## EXERCISE DETAILS
Write out again, exactly, the lines of the listing below from the first one through the one that contains "potential, relaxed in HSE06", and no other lines.
--- EXERCISE INPUTS ---
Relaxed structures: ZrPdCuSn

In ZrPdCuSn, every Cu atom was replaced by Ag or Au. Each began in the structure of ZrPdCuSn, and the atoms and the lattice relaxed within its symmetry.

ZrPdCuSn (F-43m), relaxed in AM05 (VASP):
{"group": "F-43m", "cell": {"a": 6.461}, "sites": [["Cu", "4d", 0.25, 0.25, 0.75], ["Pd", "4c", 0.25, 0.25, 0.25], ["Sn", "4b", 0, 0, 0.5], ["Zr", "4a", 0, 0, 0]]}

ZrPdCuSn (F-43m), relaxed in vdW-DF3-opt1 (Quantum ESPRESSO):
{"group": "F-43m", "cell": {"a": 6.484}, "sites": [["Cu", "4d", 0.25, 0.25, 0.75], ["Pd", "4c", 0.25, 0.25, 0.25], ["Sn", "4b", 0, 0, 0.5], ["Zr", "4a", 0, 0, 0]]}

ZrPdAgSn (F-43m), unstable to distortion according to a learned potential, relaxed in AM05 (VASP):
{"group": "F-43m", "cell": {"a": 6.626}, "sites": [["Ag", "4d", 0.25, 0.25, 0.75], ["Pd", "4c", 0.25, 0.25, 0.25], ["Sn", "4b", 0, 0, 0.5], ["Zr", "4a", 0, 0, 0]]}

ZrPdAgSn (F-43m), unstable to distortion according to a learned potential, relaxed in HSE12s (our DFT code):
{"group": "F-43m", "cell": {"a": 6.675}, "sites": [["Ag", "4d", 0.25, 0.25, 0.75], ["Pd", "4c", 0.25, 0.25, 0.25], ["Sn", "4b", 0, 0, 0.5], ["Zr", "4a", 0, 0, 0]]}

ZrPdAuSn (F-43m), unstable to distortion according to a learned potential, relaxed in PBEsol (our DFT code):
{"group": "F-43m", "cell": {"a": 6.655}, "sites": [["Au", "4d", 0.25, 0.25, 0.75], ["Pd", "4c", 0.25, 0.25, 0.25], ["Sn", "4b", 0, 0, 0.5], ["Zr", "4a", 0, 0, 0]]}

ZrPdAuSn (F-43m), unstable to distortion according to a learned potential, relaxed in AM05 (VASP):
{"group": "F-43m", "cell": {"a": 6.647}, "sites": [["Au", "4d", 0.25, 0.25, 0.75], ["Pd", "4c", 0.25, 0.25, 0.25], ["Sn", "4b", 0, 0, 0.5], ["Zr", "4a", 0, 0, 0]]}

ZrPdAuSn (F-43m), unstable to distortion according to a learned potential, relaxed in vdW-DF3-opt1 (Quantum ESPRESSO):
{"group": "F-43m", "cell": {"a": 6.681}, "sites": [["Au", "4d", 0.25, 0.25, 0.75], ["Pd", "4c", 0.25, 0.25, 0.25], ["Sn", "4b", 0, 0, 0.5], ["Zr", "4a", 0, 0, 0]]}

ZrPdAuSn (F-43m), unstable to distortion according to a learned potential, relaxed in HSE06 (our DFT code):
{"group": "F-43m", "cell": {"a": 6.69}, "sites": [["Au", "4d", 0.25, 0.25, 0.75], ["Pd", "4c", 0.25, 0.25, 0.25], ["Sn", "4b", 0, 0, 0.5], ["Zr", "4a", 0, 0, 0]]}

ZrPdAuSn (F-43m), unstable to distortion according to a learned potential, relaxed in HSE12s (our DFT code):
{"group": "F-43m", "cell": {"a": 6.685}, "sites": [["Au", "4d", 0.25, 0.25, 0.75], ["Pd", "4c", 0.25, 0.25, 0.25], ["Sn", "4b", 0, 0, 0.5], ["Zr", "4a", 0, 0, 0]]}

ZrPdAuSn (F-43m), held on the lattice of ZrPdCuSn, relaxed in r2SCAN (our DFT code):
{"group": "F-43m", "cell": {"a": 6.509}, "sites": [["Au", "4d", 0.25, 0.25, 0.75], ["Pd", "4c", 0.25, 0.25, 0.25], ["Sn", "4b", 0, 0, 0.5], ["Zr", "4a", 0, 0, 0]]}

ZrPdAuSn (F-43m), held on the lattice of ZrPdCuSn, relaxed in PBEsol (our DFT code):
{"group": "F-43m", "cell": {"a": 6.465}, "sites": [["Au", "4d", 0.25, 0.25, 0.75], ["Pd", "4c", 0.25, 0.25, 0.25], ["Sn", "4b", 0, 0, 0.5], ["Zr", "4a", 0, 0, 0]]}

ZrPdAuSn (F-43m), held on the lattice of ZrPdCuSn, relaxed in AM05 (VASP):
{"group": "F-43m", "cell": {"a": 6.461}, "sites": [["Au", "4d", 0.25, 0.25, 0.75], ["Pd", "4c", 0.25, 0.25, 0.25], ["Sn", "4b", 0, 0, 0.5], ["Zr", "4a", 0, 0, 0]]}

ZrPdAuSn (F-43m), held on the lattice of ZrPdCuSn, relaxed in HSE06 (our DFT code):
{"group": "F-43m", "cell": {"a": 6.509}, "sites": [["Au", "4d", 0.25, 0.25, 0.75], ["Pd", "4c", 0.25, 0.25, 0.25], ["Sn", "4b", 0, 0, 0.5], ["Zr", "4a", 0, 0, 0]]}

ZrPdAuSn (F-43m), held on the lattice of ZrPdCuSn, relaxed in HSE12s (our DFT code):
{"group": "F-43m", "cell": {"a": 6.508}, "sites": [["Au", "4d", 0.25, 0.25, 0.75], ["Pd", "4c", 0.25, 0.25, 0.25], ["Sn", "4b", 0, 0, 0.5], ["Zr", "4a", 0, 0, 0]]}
---
## RESPONSE FOR THIS EXERCISE
Relaxed structures: ZrPdCuSn

In ZrPdCuSn, every Cu atom was replaced by Ag or Au. Each began in the structure of ZrPdCuSn, and the atoms and the lattice relaxed within its symmetry.

ZrPdCuSn (F-43m), relaxed in AM05 (VASP):
{"group": "F-43m", "cell": {"a": 6.461}, "sites": [["Cu", "4d", 0.25, 0.25, 0.75], ["Pd", "4c", 0.25, 0.25, 0.25], ["Sn", "4b", 0, 0, 0.5], ["Zr", "4a", 0, 0, 0]]}

ZrPdCuSn (F-43m), relaxed in vdW-DF3-opt1 (Quantum ESPRESSO):
{"group": "F-43m", "cell": {"a": 6.484}, "sites": [["Cu", "4d", 0.25, 0.25, 0.75], ["Pd", "4c", 0.25, 0.25, 0.25], ["Sn", "4b", 0, 0, 0.5], ["Zr", "4a", 0, 0, 0]]}

ZrPdAgSn (F-43m), unstable to distortion according to a learned potential, relaxed in AM05 (VASP):
{"group": "F-43m", "cell": {"a": 6.626}, "sites": [["Ag", "4d", 0.25, 0.25, 0.75], ["Pd", "4c", 0.25, 0.25, 0.25], ["Sn", "4b", 0, 0, 0.5], ["Zr", "4a", 0, 0, 0]]}

ZrPdAgSn (F-43m), unstable to distortion according to a learned potential, relaxed in HSE12s (our DFT code):
{"group": "F-43m", "cell": {"a": 6.675}, "sites": [["Ag", "4d", 0.25, 0.25, 0.75], ["Pd", "4c", 0.25, 0.25, 0.25], ["Sn", "4b", 0, 0, 0.5], ["Zr", "4a", 0, 0, 0]]}

ZrPdAuSn (F-43m), unstable to distortion according to a learned potential, relaxed in PBEsol (our DFT code):
{"group": "F-43m", "cell": {"a": 6.655}, "sites": [["Au", "4d", 0.25, 0.25, 0.75], ["Pd", "4c", 0.25, 0.25, 0.25], ["Sn", "4b", 0, 0, 0.5], ["Zr", "4a", 0, 0, 0]]}

ZrPdAuSn (F-43m), unstable to distortion according to a learned potential, relaxed in AM05 (VASP):
{"group": "F-43m", "cell": {"a": 6.647}, "sites": [["Au", "4d", 0.25, 0.25, 0.75], ["Pd", "4c", 0.25, 0.25, 0.25], ["Sn", "4b", 0, 0, 0.5], ["Zr", "4a", 0, 0, 0]]}

ZrPdAuSn (F-43m), unstable to distortion according to a learned potential, relaxed in vdW-DF3-opt1 (Quantum ESPRESSO):
{"group": "F-43m", "cell": {"a": 6.681}, "sites": [["Au", "4d", 0.25, 0.25, 0.75], ["Pd", "4c", 0.25, 0.25, 0.25], ["Sn", "4b", 0, 0, 0.5], ["Zr", "4a", 0, 0, 0]]}

ZrPdAuSn (F-43m), unstable to distortion according to a learned potential, relaxed in HSE06 (our DFT code):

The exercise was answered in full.